Marijuana Isn’t Really a Gateway Drug
CBD is getting a lot of attention in our dispensaries.com News and Culture section. We never intended to spend so much time talking about this compound building block of marijuana. We just can’t help it. There’s so much misunderstanding out there about what marijuana does to the body and how it works that many consider it a gateway drug.
So, in honor of CBD and to spare you from us blabbering on and on about its incredible uses and applications, this week we’re exploring some of our favorite facts about marijuana and its impact on health and society.
Marijuana Isn’t Really A Gateway Drug
Did that really come as a surprise to you?
See, the thing is that heavy drug users have, it seems, more often than not tried pot because, well, it’s more accessible. So, chances are, if you’ve tried less accessible drugs like heroine or cocaine, you’ve probably also tried marijuana.
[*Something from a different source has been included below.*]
Computed values

Within DFT (r2SCAN), dihafnium nitride (space group P4₂/mnm, #136) (+2.4% biaxial strain in the (110) plane) is found to have a calculated E_gap of 0.00 eV. GeSi₅ (space group Cm, #8) (+1.2% biaxial strain in the (001) plane) was studied in Tersoff (force field), where its elastic strain energy equals 3.018 meV per atom and its mean biaxial stress (tension positive) equals 1.780 GPa. In2GaAlO6 (space group R3) (-2.25% uniaxial strain along [1-100], other dimensions held) was studied in HSE06@PBE, where its calculated E_gap equals 3.91 eV. ordered In₀.₅Ga₀.₅AlO₃ (space group R3, #146) was studied in WC, where its mh* (harmonic average over directions) equals 1.721 m0. A sheet of GeSb2Te4 was studied in DFT (PBE), where its average in-plane Young's modulus of the sheet equals 79.69 N/m. Within PET-OMat-S (machine-learned potential), ordered InAs₀.₇₅Sb₀.₂₅ (space group P3m1, #156) is found to have a V/N of 31.4 A^3/atom. Si2GeSn (space group R3m) (-0.5% uniaxial strain along [11-20]) was studied in DFT (PBEsol), where its V/N equals 24.3 A^3/atom. Within DFT (PBEsol), gold phosphide (Au₂P₃) (space group C2/m, #12) (+1.6% uniaxial strain along [010]) is found to have a V/N of 18.8 A^3/atom. When unstrained Au2P3 (C2/m) is measured, the volume is 18.77 Å³/atom (diffraction). LaZrNO₂ (space group I2₁2₁2₁, #24) was studied in DFT (PBEsol), where its mh* (harmonic average over directions) equals 1.176 m0. Within MACE-MPA-0 (machine-learned potential), sodium lanthanum titanate (space group P4/mmm, #123) is found to have a lowest optical phonon frequency at Γ (imaginary shown as negative) of -40.28 cm⁻¹. L12 Ni3Mn (space group Pm-3m) was studied in DFT (r2SCAN), where its compression modulus equals 186 GPa. TiSiO4 (space group Cmmm) (-1.6% biaxial strain in the (010) plane) was studied in DFT (PBE), where its lowest optical phonon frequency at Γ (imaginary shown as negative) equals 147.3 cm⁻¹. barium lanthanum iron oxide (BaLaFe₂O₆) (space group Fm3̄m, #225) (-3% uniaxial strain along [111], other dimensions held) was studied in WC, where its N(E) within ~0.2 eV of EF equals 0.315 states/eV per atom, its spin polarization P close to the Fermi level equals -45.02 % and its max. atomic spin moment ms equals 2.789 μB. Within DFT-LDA, 2H-silicon (remark: without LO-TO splitting) is found to have a highest-frequency Γ mode without LO–TO splitting of 515 cm⁻¹. Measurements on it find a highest zone-centre phonon of 516 cm⁻¹ (4-layer polytype, powder, Raman at room temperature). hcp Ni (space group P63/mmc) was studied in revPBE, where its net magnetic moment μ equals 0.66 Bohr magnetons per atom. In the lab, Ni (fcc, Fm-3m) shows a saturation moment per atom of 0.61 μB. HfZrN2 (space group P-3m1) was studied in DFT (r2SCAN), where its V/N equals 11.8 A^3/atom. indium antimonide-I was studied in WC+SOC, where its calculated E_gap equals 0.00 eV. Measurements on it find a band gap of 0.16 eV. V₅B₂Si (space group I4/mcm, #140) was studied in RPBE, where its calculated E_gap equals 0.00 eV. Within DFT (PBEsol), cesium iodide (space group Fm3̄m, #225) is found to have a D_calc of 3.879 g/cm³, an avg. NN distance rNN of 3.817 Å, an a-axis length of 7.634 Å and a mean bond length between the I site and its 6 nearest neighbours of 3.817 Å. Experimentally, CsI (Fm-3m) has a = 7.66 Å (β, rock-salt). Experimentally, CsI (Pm-3m) has a density of 4.51 g/cm³ (298 K, unactivated). Within DFT (PBEsol), ordered CuIn₀.₅Al₀.₅O₂ (space group Imm2, #44) (-3% biaxial strain in the (100) plane, other dimensions held) (remark: doubtful) is found to have an elastic strain energy of 32.95 meV per atom. Within PBEsol+SOC, the Hf-Al compound HfAl (space group P4/mmm, #123) (on the lattice of TiAl) is found to have a calculated E_gap of 0.00 eV. Within HSE06@PBE, gallium aluminum nitride (GaAl₂N₃) (space group Pm, #6) (+1% uniaxial strain along [010]) is found to have a calculated E_gap of 4.29 eV. Experiment gives GaAl2N3 (alloy, P63mc) a band gap of 4.87 eV (film, optical transmittance and reflectance). stannite CZTS was studied in vdW-DF-cx, where its elastic stiffness c44 equals 39.66 GPa. ordered Zr₀.₅Ti₀.₅Si (space group Pmmm, #47) was studied in DFT (PBE), where its maximum first-shell Si–neighbour separation r_max equals 2.957 Å. alpha-gallium oxide (space group R3̄c, #167) (+1.2% uniaxial strain along [0001]) was studied in DFT (PBE), where its a-axis length equals 5.053 Å, its c equals 13.81 Å, its D_calc equals 6.118 g/cm³, its avg. NN distance rNN equals 1.957 Å, its shortest Ga nearest-neighbour distance equals 1.957 Å and its maximum first-shell Ga–neighbour separation r_max equals 2.113 Å. As measured, unstrained Ga2O3 (α, R-3c) has a = 4.98, c = 13.43 Å and a density of 6.44 g/cm³ (X-ray density). Within DFT (r2SCAN), ordered Mg₀.₂Zn₀.₈O (space group C2/m, #12) (-1.5% biaxial strain in the (001) plane) is found to have a maximum first-shell Zn–neighbour separation r_max of 2.169 Å and a relative change in the (001) interplanar spacing of 1.500 %. Within WC, gallium antimonide (space group I4̄m2, #119) (at 1 GPa) is found to have a N(E) within ~0.2 eV of EF of 0.387 states/eV per atom and a Fermi-surface average of vF of 12.04 10⁵ m/s. ordered Ge₀.₂₅Si₀.₇₅ (space group C2/m, #12) (at 1 GPa) was studied in GFN1-xTB (tight binding), where its lowest optical phonon frequency at Γ (imaginary shown as negative) equals 76.02 cm⁻¹. sodium gadolinium oxide (NaGdO₂) (space group I4₁/amd, #141) was studied in DFT (PBEsol), where its net magnetic moment μ equals 1.75 Bohr magnetons per atom. β-bismuth monoiodide (+3% biaxial strain in the (001) plane) was studied in revPBE+D3, where its electron effective mass equals 0.20 m0. When BiI (C2/m) is measured, the electron mass is 0.15 m_e (2.6e+18 carriers per cm³, in the basal plane, Shubnikov-de Haas cyclotron mass). the Eu-Ga-Sn compound EuGaSn (space group Cmcm, #63) was studied in PBE+U, where its net magnetic moment μ equals 0.00 Bohr magnetons per atom. Ti2Ag (space group I4/mmm) was studied in CHGNet 0.3.0 (machine-learned potential) (remark: doubtful: it relaxed to a cell whose proportions differ from the given one's by over 8%), where its V/N equals 17.5 A^3/atom.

In fact, according to the Drug Policy Alliance, “most marijuana users never use any other illegal drug and the vast majority of those who do try another drug never become addicted or go on to have associated problems.”
In April 2015, Newsweek published an article called MARIJUANA IS NOT, REPEAT NOT, A GATEWAY DRUG. The article points to a number of other factors like poverty and association to heavy drug users as truer indicators, or gateways, to serious drug use. The article brings up the correlation between marijuana and illicit drug use, citing that “most of the research linking marijuana to harder drug use comes from the correlation between the two. However, as any junior scientist can tell you, correlation does not mean causation.”
Time published this article in 2010, that also brings up correlation as the crux of the marijuana gateway argument. “Hell’s Angels motorcycle gang members,” its author points out, “are probably more 104 times more likely to have ridden a bicycle as a kid than those who don’t become Hell’s Angels, but that doesn’t mean that riding a two-wheeler is a ‘gateway’ to joining a motorcycle gang.”
The two – marijuana and “the hard stuff” – do correlate. Those seeking mind alteration or strictly the high may seek it in many ways. But to continue on with the Nixon era charade that marijuana actually is a cause for escalated drug use?
What do you think? How serious an issue is this myth in your cannabis circles? How are you working to help make the fact known? Because it’s just not a gateway drug, is it?